◆ Exercise description ◆
Output exactly the lines below, starting with the line that has "MACE-MPA-0 (machine-learned potential)" and going on through the line that has "r2SCAN gives Zn₅Hg₂S₆Se", both included, and no other lines.

◆ Records ◆
First-principles data

MACE-MPA-0 (machine-learned potential) predicts that Rb₃CuI₂ [Immm, No. 71] has a V/N of 48.6 Å³ per atom.
PBEsol predicts that ordered Zr₀.₅Ti₁.₅Ta [P4/mmm, No. 123] has a V/N of 17.9 Å³ per atom.
r2SCAN+D4+SOC predicts that Ca₄BiSe₂I [I4/mmm, No. 139] has a V/N of 29.8 Å³ per atom.
HSE06 predicts that Ag₃AsSe₄ [P4̄3m, No. 215] (-1.6% biaxial strain parallel to (111)) has a V/N of 26.2 Å³ per atom.
PBEsol predicts that Ru₅Cu₃ [P6̄m2, No. 187] has a V/N of 12.8 Å³ per atom.
LDA gives InSnBi [F-43m] a V/N of 30.5 Å³ per atom.
HSE06 predicts that CoPtCu [Imm2] has a V/N of 13.5 Å³ per atom.
r2SCAN gives Zn₅Hg₂S₆Se [Imm2, No. 44] a V/N of 21.7 Å³ per atom.
r2SCAN+D3(BJ) predicts that HfZr₂S₃Se₃ [P3m1, No. 156] has a V/N of 24.0 Å³ per atom.
r2SCAN gives MoAl₄ [I4/m, No. 87] a V/N of 15.1 Å³ per atom.
r2SCAN gives Sc₄IrAu [P4/mmm, No. 123] (remark: doubtful) a V/N of 20.9 Å³ per atom.
rVV10 gives SnSe₂ [R3̄m, No. 166] (P = 4.5 GPa) a V/N of 24.9 Å³ per atom. As measured, SnSe2 (P-3m1) at ambient pressure has a volume of 25.74 Å³/atom (diffraction).
r2SCAN0+SOC predicts that BeHg₃S₄ [I4̄2m, No. 121] has a V/N of 21.9 Å³ per atom.
SevenNet-0 (machine-learned potential) gives Ag₂MgSiO₄ [I4̄2m, No. 121] a V/N of 13.4 Å³ per atom.
r2SCAN predicts that AgZnSO4F [C2/c] has a V/N of 12.1 Å³ per atom.
PET-MAD-S 1.6 (machine-learned potential) predicts that Nb₂Ni₃RhAl₆ [I4mm, No. 107] has a V/N of 13.7 Å³ per atom.
PET-MAD-S 1.6 (machine-learned potential) gives Ni₃Sn [I4/mmm, No. 139] (-2% biaxial strain parallel to (110)) a V/N of 12.3 Å³ per atom. Experimentally, unstrained Ni3Sn (Fm-3m) has a volume of 13.37 Å³/atom (diffraction).
HSE06 predicts that PtCo3Al4 [P4/mmm] has a V/N of 11.9 Å³ per atom.
SevenNet-0+D3(BJ) (machine-learned potential) predicts that ScBi₃Se₂Te₄ [Pm, No. 6] has a V/N of 30.5 Å³ per atom.
r2SCAN gives NbWB₂ [Pmc2₁, No. 26] a V/N of 10.8 Å³ per atom.
sX-LDA predicts that NaGeO₆I [P312, No. 149] (-2% biaxial strain parallel to (0001)) has a V/N of 11.2 Å³ per atom.
r2SCAN gives VPt₃ [Pm3̄m, No. 221] (-3% strain applied along the [001] axis) a V/N of 14.7 Å³ per atom. As measured, unstrained VPt3 (Pm-3m) has a volume of 14.59 Å³/atom (diffraction).
PBEsol predicts that Li₂Au₂SnPbO₄ [C2, No. 5] has a V/N of 15.4 Å³ per atom.
HSE06 gives Ti2GaO [R3m] a V/N of 12.6 Å³ per atom.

◆ The answer ◆
MACE-MPA-0 (machine-learned potential) predicts that Rb₃CuI₂ [Immm, No. 71] has a V/N of 48.6 Å³ per atom.
PBEsol predicts that ordered Zr₀.₅Ti₁.₅Ta [P4/mmm, No. 123] has a V/N of 17.9 Å³ per atom.
r2SCAN+D4+SOC predicts that Ca₄BiSe₂I [I4/mmm, No. 139] has a V/N of 29.8 Å³ per atom.
HSE06 predicts that Ag₃AsSe₄ [P4̄3m, No. 215] (-1.6% biaxial strain parallel to (111)) has a V/N of 26.2 Å³ per atom.
PBEsol predicts that Ru₅Cu₃ [P6̄m2, No. 187] has a V/N of 12.8 Å³ per atom.
LDA gives InSnBi [F-43m] a V/N of 30.5 Å³ per atom.
HSE06 predicts that CoPtCu [Imm2] has a V/N of 13.5 Å³ per atom.
r2SCAN gives Zn₅Hg₂S₆Se [Imm2, No. 44] a V/N of 21.7 Å³ per atom.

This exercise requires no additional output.